:: Task details ::
For the entries below, repeat exactly each line starting with the one that contains "L12 Pt₃Tm /" and going on through the one that contains "C33 80.07 GPa", and no others.

[Exercise data]

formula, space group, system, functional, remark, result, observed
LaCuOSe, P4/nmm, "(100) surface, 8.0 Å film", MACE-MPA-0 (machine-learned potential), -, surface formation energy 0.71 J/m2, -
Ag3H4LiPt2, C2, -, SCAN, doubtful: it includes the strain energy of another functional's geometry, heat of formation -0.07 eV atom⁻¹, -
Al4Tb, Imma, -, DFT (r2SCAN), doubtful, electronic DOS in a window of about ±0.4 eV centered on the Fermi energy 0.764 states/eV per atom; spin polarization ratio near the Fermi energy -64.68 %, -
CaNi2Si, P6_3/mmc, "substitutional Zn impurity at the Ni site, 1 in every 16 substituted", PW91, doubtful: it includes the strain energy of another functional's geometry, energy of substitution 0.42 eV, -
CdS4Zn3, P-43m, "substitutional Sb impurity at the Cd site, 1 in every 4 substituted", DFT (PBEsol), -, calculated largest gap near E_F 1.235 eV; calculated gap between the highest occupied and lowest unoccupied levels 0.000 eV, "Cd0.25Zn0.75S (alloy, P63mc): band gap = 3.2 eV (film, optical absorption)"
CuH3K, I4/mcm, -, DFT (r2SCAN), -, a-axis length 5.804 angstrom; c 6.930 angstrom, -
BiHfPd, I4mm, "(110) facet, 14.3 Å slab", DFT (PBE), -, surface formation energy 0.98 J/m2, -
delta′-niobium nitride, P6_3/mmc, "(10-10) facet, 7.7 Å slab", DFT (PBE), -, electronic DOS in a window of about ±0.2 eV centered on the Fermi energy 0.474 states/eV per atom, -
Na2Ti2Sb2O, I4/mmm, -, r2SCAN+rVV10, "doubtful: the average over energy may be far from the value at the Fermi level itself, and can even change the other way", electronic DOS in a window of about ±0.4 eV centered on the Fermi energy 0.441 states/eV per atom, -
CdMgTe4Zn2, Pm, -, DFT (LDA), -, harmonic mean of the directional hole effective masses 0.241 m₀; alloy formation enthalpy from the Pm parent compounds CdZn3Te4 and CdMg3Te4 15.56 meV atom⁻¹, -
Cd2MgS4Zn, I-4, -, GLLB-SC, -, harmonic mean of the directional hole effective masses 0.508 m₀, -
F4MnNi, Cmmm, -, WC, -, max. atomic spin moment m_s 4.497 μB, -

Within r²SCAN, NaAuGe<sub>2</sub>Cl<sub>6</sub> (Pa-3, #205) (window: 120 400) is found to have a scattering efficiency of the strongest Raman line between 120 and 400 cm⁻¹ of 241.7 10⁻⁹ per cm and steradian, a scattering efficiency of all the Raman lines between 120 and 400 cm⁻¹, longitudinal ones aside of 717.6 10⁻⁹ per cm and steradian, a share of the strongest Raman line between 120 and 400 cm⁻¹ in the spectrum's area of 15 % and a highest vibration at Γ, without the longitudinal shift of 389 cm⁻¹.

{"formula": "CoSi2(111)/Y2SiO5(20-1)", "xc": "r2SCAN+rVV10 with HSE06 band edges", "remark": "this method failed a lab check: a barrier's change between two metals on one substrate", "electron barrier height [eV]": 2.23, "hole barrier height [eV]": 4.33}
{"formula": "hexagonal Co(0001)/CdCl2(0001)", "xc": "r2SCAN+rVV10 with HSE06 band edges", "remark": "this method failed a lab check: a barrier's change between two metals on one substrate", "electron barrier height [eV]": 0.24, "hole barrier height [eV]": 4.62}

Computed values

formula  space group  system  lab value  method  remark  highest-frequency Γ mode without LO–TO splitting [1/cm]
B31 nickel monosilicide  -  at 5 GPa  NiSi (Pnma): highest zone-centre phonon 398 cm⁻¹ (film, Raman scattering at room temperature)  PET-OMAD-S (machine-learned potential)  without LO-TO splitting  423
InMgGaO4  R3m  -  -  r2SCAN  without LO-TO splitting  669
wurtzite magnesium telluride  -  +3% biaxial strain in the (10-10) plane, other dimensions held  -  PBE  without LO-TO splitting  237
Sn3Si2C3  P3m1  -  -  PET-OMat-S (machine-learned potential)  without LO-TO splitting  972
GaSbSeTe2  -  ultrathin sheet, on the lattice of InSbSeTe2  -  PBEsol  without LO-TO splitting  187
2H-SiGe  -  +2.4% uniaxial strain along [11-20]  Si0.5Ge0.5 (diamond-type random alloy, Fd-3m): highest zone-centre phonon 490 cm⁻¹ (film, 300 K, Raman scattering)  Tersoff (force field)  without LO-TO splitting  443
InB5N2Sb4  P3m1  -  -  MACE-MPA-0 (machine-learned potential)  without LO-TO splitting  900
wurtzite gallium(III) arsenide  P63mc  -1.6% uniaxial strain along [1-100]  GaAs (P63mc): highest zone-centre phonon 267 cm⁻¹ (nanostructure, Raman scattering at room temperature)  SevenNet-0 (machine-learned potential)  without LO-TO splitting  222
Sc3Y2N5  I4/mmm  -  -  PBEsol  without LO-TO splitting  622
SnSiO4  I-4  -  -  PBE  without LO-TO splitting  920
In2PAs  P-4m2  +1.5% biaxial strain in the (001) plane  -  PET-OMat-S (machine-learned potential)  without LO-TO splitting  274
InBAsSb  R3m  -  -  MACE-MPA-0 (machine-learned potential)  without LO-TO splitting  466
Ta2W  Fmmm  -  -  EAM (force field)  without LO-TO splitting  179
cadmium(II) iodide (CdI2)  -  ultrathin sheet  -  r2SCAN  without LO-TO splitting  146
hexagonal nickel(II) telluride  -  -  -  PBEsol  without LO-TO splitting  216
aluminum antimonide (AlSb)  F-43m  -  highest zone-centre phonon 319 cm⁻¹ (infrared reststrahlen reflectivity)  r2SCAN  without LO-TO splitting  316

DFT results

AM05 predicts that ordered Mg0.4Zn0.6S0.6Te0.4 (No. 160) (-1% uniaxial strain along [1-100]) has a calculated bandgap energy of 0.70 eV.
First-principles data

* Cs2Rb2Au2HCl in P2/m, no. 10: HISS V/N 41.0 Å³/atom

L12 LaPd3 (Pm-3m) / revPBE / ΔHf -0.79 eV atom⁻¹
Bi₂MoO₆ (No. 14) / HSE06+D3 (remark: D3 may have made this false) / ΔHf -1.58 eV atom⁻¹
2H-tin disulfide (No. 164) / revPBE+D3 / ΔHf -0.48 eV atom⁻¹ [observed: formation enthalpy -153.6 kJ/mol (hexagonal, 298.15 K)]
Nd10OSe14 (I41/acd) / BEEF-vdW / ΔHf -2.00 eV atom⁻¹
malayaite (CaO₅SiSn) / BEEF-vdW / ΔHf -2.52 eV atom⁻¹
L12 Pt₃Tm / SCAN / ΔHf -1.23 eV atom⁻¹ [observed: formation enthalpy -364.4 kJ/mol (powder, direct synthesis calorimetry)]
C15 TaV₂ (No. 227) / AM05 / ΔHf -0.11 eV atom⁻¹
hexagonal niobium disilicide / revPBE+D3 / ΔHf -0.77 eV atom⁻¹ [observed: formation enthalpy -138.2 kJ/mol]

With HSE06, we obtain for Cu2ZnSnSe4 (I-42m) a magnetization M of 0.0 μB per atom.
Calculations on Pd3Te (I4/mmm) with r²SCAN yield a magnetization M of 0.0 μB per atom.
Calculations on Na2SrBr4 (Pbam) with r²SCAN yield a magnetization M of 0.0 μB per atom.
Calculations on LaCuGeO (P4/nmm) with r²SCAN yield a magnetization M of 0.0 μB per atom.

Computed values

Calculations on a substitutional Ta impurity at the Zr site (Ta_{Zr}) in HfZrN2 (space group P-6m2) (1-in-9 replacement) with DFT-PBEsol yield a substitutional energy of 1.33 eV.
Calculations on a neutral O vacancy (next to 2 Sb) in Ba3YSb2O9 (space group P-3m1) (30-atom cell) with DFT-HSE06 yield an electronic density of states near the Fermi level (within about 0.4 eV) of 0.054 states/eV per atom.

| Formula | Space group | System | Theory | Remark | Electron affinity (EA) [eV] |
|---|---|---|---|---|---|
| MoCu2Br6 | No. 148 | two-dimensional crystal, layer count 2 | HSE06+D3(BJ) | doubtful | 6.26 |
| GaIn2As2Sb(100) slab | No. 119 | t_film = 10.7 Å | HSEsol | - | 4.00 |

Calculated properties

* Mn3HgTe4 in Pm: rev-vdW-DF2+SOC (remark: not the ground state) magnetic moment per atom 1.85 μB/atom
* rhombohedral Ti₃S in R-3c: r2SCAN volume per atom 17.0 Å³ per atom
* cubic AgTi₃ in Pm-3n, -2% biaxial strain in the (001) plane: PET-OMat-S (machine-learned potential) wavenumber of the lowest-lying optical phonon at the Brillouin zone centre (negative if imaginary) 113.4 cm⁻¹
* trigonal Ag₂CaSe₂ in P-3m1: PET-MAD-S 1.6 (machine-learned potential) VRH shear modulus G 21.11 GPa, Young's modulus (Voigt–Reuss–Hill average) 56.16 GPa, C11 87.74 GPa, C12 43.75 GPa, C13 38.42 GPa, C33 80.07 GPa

[/Exercise data]
[Exercise data]

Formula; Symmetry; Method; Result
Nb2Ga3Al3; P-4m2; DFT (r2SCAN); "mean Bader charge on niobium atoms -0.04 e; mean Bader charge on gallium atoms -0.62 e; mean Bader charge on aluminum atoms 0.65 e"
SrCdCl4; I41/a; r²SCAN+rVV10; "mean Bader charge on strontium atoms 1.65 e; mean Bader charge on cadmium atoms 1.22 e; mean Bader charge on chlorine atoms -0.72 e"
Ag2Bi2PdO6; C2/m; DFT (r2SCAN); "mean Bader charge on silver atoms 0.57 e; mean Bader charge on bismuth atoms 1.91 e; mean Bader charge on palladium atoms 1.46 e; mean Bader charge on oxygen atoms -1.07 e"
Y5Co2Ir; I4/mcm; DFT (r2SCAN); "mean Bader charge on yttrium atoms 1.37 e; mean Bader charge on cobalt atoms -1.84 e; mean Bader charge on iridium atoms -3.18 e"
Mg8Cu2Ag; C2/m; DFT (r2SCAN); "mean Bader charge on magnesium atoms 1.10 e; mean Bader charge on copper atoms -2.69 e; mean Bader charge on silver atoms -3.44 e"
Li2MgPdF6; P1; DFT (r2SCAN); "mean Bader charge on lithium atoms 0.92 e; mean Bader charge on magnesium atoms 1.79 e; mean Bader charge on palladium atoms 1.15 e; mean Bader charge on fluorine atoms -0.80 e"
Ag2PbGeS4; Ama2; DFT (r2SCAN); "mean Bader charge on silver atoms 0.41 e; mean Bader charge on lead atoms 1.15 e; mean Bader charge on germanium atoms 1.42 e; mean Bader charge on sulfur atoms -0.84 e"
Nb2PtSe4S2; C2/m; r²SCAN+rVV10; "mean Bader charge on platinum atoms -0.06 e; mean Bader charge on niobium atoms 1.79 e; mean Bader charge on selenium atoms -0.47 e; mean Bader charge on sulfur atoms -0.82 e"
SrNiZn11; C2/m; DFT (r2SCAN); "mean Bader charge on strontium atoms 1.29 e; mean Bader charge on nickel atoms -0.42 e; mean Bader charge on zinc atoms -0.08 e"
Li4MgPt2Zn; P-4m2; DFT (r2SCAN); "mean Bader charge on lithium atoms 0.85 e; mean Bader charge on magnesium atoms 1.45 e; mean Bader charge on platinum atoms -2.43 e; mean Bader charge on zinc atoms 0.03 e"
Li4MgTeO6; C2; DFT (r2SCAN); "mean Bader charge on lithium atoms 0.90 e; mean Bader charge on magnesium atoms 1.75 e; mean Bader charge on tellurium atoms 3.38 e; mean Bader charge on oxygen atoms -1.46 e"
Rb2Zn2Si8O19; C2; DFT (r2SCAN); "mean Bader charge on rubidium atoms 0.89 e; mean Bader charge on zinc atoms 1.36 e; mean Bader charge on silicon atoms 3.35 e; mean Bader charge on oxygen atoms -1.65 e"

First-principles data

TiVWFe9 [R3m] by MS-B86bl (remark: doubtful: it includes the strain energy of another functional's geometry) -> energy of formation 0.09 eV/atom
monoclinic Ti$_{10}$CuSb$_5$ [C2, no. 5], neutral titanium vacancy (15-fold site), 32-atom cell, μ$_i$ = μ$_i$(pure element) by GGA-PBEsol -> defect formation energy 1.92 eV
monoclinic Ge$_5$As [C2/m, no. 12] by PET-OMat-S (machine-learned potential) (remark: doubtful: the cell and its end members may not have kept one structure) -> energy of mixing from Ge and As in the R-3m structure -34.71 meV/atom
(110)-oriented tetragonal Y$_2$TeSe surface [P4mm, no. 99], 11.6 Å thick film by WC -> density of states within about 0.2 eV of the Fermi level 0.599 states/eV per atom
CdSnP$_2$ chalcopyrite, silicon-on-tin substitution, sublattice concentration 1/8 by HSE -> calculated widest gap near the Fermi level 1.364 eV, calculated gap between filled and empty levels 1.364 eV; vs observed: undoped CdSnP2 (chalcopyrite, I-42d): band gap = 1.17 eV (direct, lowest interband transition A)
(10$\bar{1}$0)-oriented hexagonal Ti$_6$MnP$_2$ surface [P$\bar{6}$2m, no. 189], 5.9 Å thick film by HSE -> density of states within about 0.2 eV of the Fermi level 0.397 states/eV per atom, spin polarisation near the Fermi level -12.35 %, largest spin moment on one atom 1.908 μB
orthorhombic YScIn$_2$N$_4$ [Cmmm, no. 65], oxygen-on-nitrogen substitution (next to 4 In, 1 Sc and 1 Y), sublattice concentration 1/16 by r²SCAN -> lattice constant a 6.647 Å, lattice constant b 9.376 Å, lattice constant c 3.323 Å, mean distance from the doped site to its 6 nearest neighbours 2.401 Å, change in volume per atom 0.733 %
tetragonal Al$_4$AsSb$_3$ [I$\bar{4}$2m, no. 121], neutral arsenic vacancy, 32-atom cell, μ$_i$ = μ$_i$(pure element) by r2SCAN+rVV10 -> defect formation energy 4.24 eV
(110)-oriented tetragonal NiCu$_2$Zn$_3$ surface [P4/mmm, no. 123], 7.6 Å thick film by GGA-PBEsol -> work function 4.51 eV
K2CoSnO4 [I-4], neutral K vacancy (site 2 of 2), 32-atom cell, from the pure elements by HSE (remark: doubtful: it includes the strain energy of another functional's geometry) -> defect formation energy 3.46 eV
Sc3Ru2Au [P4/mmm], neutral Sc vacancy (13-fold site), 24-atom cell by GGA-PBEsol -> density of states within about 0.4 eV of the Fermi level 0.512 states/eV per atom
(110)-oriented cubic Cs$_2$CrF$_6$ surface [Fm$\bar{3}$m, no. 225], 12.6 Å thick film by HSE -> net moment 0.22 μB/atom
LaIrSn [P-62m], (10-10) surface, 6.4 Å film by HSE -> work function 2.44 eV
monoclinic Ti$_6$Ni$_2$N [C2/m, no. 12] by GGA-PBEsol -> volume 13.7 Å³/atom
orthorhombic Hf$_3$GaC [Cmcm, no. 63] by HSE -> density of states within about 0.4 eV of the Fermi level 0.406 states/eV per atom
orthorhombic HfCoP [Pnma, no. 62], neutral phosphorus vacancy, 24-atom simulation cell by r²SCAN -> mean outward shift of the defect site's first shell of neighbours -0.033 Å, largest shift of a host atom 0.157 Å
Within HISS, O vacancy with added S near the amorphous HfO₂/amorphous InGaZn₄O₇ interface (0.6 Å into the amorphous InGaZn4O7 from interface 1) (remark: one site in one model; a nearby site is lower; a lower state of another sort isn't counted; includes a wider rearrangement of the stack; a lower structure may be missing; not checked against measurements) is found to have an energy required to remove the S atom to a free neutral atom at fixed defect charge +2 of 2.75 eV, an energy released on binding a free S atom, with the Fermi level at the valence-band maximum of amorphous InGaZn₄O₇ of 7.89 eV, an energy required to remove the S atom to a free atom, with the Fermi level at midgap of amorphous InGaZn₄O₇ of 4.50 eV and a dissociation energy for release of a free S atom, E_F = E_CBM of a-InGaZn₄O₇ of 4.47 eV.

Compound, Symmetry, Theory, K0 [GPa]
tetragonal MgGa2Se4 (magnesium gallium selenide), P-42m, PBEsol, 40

[/Exercise data]

:: Reply ::
L12 Pt₃Tm / SCAN / ΔHf -1.23 eV atom⁻¹ [observed: formation enthalpy -364.4 kJ/mol (powder, direct synthesis calorimetry)]
C15 TaV₂ (No. 227) / AM05 / ΔHf -0.11 eV atom⁻¹
hexagonal niobium disilicide / revPBE+D3 / ΔHf -0.77 eV atom⁻¹ [observed: formation enthalpy -138.2 kJ/mol]

With HSE06, we obtain for Cu2ZnSnSe4 (I-42m) a magnetization M of 0.0 μB per atom.
Calculations on Pd3Te (I4/mmm) with r²SCAN yield a magnetization M of 0.0 μB per atom.
Calculations on Na2SrBr4 (Pbam) with r²SCAN yield a magnetization M of 0.0 μB per atom.
Calculations on LaCuGeO (P4/nmm) with r²SCAN yield a magnetization M of 0.0 μB per atom.

Computed values

Calculations on a substitutional Ta impurity at the Zr site (Ta_{Zr}) in HfZrN2 (space group P-6m2) (1-in-9 replacement) with DFT-PBEsol yield a substitutional energy of 1.33 eV.
Calculations on a neutral O vacancy (next to 2 Sb) in Ba3YSb2O9 (space group P-3m1) (30-atom cell) with DFT-HSE06 yield an electronic density of states near the Fermi level (within about 0.4 eV) of 0.054 states/eV per atom.

| Formula | Space group | System | Theory | Remark | Electron affinity (EA) [eV] |
|---|---|---|---|---|---|
| MoCu2Br6 | No. 148 | two-dimensional crystal, layer count 2 | HSE06+D3(BJ) | doubtful | 6.26 |
| GaIn2As2Sb(100) slab | No. 119 | t_film = 10.7 Å | HSEsol | - | 4.00 |

Calculated properties

* Mn3HgTe4 in Pm: rev-vdW-DF2+SOC (remark: not the ground state) magnetic moment per atom 1.85 μB/atom
* rhombohedral Ti₃S in R-3c: r2SCAN volume per atom 17.0 Å³ per atom
* cubic AgTi₃ in Pm-3n, -2% biaxial strain in the (001) plane: PET-OMat-S (machine-learned potential) wavenumber of the lowest-lying optical phonon at the Brillouin zone centre (negative if imaginary) 113.4 cm⁻¹
* trigonal Ag₂CaSe₂ in P-3m1: PET-MAD-S 1.6 (machine-learned potential) VRH shear modulus G 21.11 GPa, Young's modulus (Voigt–Reuss–Hill average) 56.16 GPa, C11 87.74 GPa, C12 43.75 GPa, C13 38.42 GPa, C33 80.07 GPa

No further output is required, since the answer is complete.